Education and hope are vital to rehabilitation. That’s why Marymount Manhattan College offers college-prep and degree programs to the women incarcerated at the Bedford Hills Correctional Facility, a maximum-security prison, and at the adjacent Taconic Correctional Facility, a medium-security prison.

 

About our Programs

Through MMC’s Bedford Hills College Program (BHCP) and Taconic College Program (TCP), women incarcerated at the Bedford Hills Correctional Facility and at the Taconic Correctional Facility enroll in courses leading to Associate of Arts degrees in Social Sciences and Bachelor of Arts degrees in Sociology or Politics and Human Rights. MMC has been the sole degree-granting institution for the BHCP for more than 20 years, awarding over 235 degrees since the program’s inception in 1997.
========================
List the subjects in which the supplied text says women at the two facilities can work toward degrees, giving the type of degree for each.

» Input data:
========================
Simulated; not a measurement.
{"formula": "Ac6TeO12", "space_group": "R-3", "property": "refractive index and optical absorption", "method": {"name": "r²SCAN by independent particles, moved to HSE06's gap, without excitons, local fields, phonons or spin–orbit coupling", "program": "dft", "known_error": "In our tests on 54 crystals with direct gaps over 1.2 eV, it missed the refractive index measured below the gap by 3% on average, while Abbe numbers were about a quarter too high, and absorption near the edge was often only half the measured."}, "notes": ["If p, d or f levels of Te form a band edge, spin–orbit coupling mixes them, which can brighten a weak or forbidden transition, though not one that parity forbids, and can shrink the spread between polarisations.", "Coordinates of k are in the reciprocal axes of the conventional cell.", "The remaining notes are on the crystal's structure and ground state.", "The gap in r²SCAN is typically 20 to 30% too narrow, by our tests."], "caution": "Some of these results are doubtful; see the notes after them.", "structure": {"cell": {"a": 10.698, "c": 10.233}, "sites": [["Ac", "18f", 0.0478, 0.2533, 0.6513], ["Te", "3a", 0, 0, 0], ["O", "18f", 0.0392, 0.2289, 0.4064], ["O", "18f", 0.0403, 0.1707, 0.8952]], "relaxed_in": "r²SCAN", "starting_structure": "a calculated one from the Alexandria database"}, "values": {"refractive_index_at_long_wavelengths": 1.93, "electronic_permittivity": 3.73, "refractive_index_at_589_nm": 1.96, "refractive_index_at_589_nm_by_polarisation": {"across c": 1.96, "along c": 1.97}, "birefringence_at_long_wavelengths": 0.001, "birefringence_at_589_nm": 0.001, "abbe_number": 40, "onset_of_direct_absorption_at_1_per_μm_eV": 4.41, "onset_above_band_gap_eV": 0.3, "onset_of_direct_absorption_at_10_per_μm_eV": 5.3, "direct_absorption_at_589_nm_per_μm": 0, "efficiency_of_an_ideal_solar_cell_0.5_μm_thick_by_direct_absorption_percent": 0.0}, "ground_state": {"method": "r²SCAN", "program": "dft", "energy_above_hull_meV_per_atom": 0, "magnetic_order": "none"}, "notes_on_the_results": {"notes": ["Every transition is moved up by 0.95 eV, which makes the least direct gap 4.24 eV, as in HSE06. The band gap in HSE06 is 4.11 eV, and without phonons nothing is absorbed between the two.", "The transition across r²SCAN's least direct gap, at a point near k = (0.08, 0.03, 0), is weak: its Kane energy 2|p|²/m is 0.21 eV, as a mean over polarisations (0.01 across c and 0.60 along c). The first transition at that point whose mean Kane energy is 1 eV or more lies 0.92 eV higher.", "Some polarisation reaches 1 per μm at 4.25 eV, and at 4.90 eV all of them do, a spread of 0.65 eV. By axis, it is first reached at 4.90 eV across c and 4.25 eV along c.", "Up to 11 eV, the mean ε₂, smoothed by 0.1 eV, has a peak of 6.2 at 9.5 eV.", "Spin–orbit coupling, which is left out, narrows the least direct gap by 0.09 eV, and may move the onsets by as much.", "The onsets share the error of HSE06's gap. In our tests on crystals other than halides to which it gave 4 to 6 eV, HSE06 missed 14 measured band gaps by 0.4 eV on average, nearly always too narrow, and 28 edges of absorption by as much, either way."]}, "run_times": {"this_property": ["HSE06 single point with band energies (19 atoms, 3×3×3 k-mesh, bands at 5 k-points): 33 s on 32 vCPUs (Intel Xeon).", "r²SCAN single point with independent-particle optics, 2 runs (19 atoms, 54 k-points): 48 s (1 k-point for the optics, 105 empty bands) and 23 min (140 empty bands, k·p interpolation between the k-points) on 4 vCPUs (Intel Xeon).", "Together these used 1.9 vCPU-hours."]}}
========================
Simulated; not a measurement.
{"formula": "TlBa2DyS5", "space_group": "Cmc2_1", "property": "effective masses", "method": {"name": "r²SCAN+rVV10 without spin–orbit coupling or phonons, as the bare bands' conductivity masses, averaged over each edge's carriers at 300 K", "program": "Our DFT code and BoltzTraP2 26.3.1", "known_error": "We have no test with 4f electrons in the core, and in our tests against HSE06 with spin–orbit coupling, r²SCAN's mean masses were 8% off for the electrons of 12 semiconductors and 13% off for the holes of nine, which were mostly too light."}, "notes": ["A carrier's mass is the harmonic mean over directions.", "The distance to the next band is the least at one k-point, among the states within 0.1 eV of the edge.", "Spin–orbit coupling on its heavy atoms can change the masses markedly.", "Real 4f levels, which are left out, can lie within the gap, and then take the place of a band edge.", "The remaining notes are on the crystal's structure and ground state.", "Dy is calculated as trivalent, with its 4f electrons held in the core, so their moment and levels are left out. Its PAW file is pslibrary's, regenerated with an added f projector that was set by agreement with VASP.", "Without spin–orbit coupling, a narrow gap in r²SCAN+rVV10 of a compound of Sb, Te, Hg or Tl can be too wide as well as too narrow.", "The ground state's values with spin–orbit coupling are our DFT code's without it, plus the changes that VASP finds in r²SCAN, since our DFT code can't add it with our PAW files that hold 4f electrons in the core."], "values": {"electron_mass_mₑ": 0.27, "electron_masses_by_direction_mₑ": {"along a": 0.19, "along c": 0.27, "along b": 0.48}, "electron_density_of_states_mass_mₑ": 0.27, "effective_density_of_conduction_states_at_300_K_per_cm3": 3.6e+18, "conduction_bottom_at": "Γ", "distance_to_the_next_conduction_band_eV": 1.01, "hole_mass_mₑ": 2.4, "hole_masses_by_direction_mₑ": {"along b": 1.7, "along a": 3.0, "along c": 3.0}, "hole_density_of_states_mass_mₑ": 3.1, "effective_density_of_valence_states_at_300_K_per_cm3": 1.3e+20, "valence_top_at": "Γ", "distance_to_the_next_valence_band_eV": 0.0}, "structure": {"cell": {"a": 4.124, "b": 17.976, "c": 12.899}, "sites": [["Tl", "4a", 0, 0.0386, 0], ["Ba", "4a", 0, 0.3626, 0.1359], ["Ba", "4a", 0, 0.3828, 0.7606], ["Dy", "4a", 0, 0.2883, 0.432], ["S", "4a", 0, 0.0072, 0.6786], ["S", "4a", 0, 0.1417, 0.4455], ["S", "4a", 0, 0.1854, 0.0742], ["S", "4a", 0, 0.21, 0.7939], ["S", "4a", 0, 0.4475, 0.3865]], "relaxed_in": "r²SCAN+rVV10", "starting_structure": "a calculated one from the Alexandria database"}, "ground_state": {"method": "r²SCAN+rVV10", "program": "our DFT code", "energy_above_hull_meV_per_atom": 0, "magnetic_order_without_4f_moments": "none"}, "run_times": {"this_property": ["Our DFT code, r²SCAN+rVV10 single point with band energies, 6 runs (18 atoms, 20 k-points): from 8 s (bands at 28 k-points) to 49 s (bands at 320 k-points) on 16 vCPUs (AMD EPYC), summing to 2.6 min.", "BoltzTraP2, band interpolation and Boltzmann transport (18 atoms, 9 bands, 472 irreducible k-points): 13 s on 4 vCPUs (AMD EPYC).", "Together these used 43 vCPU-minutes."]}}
========================
» Task result:
Social Sciences (Associate of Arts), Sociology (Bachelor of Arts), and Politics and Human Rights (Bachelor of Arts).